British Dictionary definitions for hopped

hop1

/hɒp/
verb hops, hopping, hopped
1.
(intransitive) to make a jump forwards or upwards, esp on one foot
2.
(intransitive) (esp of frogs, birds, rabbits, etc) to move forwards in short jumps
3.
(transitive) to jump over: he hopped the hedge
4.
(intransitive) (informal) to move or proceed quickly (in, on, out of, etc): hop on a bus
5.
(transitive) (informal) to cross (an ocean) in an aircraft: they hopped the Atlantic in seven hours
6.
(transitive) (US & Canadian, informal) to travel by means of (an aircraft, bus, etc): he hopped a train to Chicago
7.
(US & Canadian) to bounce or cause to bounce: he hopped the flat stone over the lake's surface
8.
(intransitive) (US & Canadian, informal) to begin intense activity, esp work
9.
(intransitive) another word for limp1
10.
(Brit, slang) hop it, hop off, to go away
noun
11.
the act or an instance of hopping
12.
(old-fashioned, informal) a dance, esp one at which popular music is played: we're all going to the school hop tonight
13.
(informal) a trip, esp in an aircraft
14.
(US) a bounce, as of a ball
15.
(informal) on the hop
  1. active or busy
  2. (Brit) unawares or unprepared: the new ruling caught me on the hop
See also hop into
Word Origin
Old English hoppian; related to Old Norse hoppa to hop, Middle Low German hupfen

hop2

/hɒp/
noun
1.
any climbing plant of the N temperate genus Humulus, esp H. lupulus, which has green conelike female flowers and clusters of small male flowers: family Cannabiaceae (or Cannabidaceae) See also hops
2.
hop garden, a field of hops
3.

────────────────────

WHAT TO DO.
From the dictionary entry for "hopped", list every phrase or sentence that illustrates the use of a numbered sense of the verb under "hop1", in order of appearance.

SUPPLIED DATA.
────────────────────

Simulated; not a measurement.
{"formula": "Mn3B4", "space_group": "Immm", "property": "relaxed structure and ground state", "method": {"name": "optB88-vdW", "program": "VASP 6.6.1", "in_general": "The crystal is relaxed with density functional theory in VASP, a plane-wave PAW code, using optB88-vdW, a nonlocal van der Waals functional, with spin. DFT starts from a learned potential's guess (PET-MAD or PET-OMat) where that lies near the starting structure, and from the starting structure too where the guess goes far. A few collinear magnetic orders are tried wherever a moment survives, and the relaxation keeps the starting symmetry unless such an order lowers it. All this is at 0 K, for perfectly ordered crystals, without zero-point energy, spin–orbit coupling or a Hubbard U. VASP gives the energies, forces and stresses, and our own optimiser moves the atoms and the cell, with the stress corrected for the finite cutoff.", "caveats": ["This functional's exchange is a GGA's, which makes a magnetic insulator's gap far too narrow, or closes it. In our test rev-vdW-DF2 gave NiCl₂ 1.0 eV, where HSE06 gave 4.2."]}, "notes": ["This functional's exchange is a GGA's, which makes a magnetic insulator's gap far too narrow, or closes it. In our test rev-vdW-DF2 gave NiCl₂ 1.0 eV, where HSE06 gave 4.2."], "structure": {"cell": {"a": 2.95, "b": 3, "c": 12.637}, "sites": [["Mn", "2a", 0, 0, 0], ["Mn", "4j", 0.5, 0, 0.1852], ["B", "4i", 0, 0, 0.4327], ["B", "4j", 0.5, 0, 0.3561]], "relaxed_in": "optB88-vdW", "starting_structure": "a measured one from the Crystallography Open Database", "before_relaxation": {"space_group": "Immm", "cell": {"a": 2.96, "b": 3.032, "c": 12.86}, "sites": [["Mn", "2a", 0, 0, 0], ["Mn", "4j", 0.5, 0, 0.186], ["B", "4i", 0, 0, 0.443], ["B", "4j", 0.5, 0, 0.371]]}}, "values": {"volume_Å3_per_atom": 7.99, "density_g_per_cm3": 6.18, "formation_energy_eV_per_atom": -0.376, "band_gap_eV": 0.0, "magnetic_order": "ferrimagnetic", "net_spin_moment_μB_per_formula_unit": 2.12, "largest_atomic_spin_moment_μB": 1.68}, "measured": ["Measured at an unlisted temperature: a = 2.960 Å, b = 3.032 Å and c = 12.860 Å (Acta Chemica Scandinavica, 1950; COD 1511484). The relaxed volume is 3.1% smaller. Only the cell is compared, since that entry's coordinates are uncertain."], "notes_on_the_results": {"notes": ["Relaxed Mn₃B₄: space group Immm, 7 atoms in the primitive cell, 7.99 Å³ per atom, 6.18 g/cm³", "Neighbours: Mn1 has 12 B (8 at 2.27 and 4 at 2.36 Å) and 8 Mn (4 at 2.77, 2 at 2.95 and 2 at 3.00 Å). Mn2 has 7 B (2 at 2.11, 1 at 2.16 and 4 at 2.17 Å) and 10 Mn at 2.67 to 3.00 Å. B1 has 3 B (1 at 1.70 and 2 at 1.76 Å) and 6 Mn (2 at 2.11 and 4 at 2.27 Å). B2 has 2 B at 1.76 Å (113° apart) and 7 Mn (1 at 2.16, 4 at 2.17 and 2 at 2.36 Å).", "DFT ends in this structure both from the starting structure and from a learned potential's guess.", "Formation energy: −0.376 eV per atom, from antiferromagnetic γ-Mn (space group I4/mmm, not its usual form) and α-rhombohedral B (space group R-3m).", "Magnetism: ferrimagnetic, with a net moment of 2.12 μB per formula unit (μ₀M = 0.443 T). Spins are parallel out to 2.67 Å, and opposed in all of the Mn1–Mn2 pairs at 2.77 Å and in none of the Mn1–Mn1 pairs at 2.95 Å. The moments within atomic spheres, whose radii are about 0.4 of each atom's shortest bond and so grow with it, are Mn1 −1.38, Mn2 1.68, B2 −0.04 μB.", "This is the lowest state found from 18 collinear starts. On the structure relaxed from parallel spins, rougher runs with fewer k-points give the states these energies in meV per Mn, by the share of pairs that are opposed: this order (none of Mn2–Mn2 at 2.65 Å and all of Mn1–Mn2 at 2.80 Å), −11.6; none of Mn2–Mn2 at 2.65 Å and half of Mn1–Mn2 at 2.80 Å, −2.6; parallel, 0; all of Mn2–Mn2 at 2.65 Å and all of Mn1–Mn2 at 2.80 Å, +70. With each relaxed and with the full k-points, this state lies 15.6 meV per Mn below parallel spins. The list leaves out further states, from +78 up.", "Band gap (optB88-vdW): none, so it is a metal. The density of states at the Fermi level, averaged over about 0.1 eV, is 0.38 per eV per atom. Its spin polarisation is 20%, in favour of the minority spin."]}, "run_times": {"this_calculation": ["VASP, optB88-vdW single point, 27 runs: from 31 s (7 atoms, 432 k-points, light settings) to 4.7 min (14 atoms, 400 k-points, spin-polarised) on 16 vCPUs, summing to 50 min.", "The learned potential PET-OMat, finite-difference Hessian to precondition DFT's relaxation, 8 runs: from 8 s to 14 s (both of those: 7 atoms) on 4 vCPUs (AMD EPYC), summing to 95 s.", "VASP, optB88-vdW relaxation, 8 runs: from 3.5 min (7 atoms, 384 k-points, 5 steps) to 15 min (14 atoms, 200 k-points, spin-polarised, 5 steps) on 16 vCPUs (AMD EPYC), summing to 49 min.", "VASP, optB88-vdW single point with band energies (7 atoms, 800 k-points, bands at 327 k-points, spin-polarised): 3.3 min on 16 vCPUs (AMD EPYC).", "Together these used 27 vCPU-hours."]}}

────────────────────

THE ANSWER.
- he hopped the hedge
- hop on a bus
- they hopped the Atlantic in seven hours
- he hopped a train to Chicago
- he hopped the flat stone over the lake's surface